#### Task description
The answer should be every line below, retyped exactly.

● ● ● ● ● ● ●

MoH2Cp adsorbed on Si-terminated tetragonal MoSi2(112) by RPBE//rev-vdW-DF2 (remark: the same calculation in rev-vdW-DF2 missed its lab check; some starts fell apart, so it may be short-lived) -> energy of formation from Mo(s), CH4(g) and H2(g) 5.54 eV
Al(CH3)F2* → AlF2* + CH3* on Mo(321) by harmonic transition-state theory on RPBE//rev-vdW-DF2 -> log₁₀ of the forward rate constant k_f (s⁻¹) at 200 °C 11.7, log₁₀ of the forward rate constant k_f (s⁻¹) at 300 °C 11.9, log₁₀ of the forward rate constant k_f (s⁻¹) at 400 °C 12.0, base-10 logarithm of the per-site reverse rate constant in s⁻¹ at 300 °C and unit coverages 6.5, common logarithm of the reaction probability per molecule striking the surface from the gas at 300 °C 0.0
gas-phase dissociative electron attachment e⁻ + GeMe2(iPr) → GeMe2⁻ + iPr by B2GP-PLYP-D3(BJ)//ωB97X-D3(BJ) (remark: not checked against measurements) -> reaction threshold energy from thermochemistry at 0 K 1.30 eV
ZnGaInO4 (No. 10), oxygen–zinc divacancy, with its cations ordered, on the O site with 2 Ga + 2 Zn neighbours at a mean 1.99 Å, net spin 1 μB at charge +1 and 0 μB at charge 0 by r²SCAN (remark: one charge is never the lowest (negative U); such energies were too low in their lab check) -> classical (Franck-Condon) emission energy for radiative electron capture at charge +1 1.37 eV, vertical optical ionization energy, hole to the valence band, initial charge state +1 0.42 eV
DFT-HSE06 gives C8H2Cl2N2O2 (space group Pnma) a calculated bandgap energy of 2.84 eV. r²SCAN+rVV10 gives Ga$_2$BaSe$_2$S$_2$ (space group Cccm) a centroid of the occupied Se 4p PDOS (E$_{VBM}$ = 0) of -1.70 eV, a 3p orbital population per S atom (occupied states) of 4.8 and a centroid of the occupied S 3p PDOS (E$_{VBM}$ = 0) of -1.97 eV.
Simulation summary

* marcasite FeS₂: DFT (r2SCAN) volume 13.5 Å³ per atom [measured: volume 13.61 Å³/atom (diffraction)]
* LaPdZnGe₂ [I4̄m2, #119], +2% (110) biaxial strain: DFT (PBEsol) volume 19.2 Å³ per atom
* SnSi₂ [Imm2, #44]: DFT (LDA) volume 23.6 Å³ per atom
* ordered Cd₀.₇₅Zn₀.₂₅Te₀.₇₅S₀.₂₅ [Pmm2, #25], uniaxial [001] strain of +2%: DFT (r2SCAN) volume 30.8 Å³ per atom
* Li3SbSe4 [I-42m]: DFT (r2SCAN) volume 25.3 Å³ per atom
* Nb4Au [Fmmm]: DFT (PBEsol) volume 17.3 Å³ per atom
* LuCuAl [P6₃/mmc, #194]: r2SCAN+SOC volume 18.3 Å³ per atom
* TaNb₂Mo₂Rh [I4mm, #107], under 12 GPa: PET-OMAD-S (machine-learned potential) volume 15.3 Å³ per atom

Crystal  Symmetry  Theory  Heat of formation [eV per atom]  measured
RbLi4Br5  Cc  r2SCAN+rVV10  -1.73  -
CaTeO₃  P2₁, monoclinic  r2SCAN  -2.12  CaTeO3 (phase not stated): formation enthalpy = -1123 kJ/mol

● ● ● ● ● ● ●

#### Written reply
MoH2Cp adsorbed on Si-terminated tetragonal MoSi2(112) by RPBE//rev-vdW-DF2 (remark: the same calculation in rev-vdW-DF2 missed its lab check; some starts fell apart, so it may be short-lived) -> energy of formation from Mo(s), CH4(g) and H2(g) 5.54 eV
Al(CH3)F2* → AlF2* + CH3* on Mo(321) by harmonic transition-state theory on RPBE//rev-vdW-DF2 -> log₁₀ of the forward rate constant k_f (s⁻¹) at 200 °C 11.7, log₁₀ of the forward rate constant k_f (s⁻¹) at 300 °C 11.9, log₁₀ of the forward rate constant k_f (s⁻¹) at 400 °C 12.0, base-10 logarithm of the per-site reverse rate constant in s⁻¹ at 300 °C and unit coverages 6.5, common logarithm of the reaction probability per molecule striking the surface from the gas at 300 °C 0.0
gas-phase dissociative electron attachment e⁻ + GeMe2(iPr) → GeMe2⁻ + iPr by B2GP-PLYP-D3(BJ)//ωB97X-D3(BJ) (remark: not checked against measurements) -> reaction threshold energy from thermochemistry at 0 K 1.30 eV
ZnGaInO4 (No. 10), oxygen–zinc divacancy, with its cations ordered, on the O site with 2 Ga + 2 Zn neighbours at a mean 1.99 Å, net spin 1 μB at charge +1 and 0 μB at charge 0 by r²SCAN (remark: one charge is never the lowest (negative U); such energies were too low in their lab check) -> classical (Franck-Condon) emission energy for radiative electron capture at charge +1 1.37 eV, vertical optical ionization energy, hole to the valence band, initial charge state +1 0.42 eV
DFT-HSE06 gives C8H2Cl2N2O2 (space group Pnma) a calculated bandgap energy of 2.84 eV. r²SCAN+rVV10 gives Ga$_2$BaSe$_2$S$_2$ (space group Cccm) a centroid of the occupied Se 4p PDOS (E$_{VBM}$ = 0) of -1.70 eV, a 3p orbital population per S atom (occupied states) of 4.8 and a centroid of the occupied S 3p PDOS (E$_{VBM}$ = 0) of -1.97 eV.
Simulation summary

* marcasite FeS₂: DFT (r2SCAN) volume 13.5 Å³ per atom [measured: volume 13.61 Å³/atom (diffraction)]
* LaPdZnGe₂ [I4̄m2, #119], +2% (110) biaxial strain: DFT (PBEsol) volume 19.2 Å³ per atom
* SnSi₂ [Imm2, #44]: DFT (LDA) volume 23.6 Å³ per atom
* ordered Cd₀.₇₅Zn₀.₂₅Te₀.₇₅S₀.₂₅ [Pmm2, #25], uniaxial [001] strain of +2%: DFT (r2SCAN) volume 30.8 Å³ per atom
* Li3SbSe4 [I-42m]: DFT (r2SCAN) volume 25.3 Å³ per atom
* Nb4Au [Fmmm]: DFT (PBEsol) volume 17.3 Å³ per atom
* LuCuAl [P6₃/mmc, #194]: r2SCAN+SOC volume 18.3 Å³ per atom
* TaNb₂Mo₂Rh [I4mm, #107], under 12 GPa: PET-OMAD-S (machine-learned potential) volume 15.3 Å³ per atom

Crystal  Symmetry  Theory  Heat of formation [eV per atom]  measured
RbLi4Br5  Cc  r2SCAN+rVV10  -1.73  -
CaTeO₃  P2₁, monoclinic  r2SCAN  -2.12  CaTeO3 (phase not stated): formation enthalpy = -1123 kJ/mol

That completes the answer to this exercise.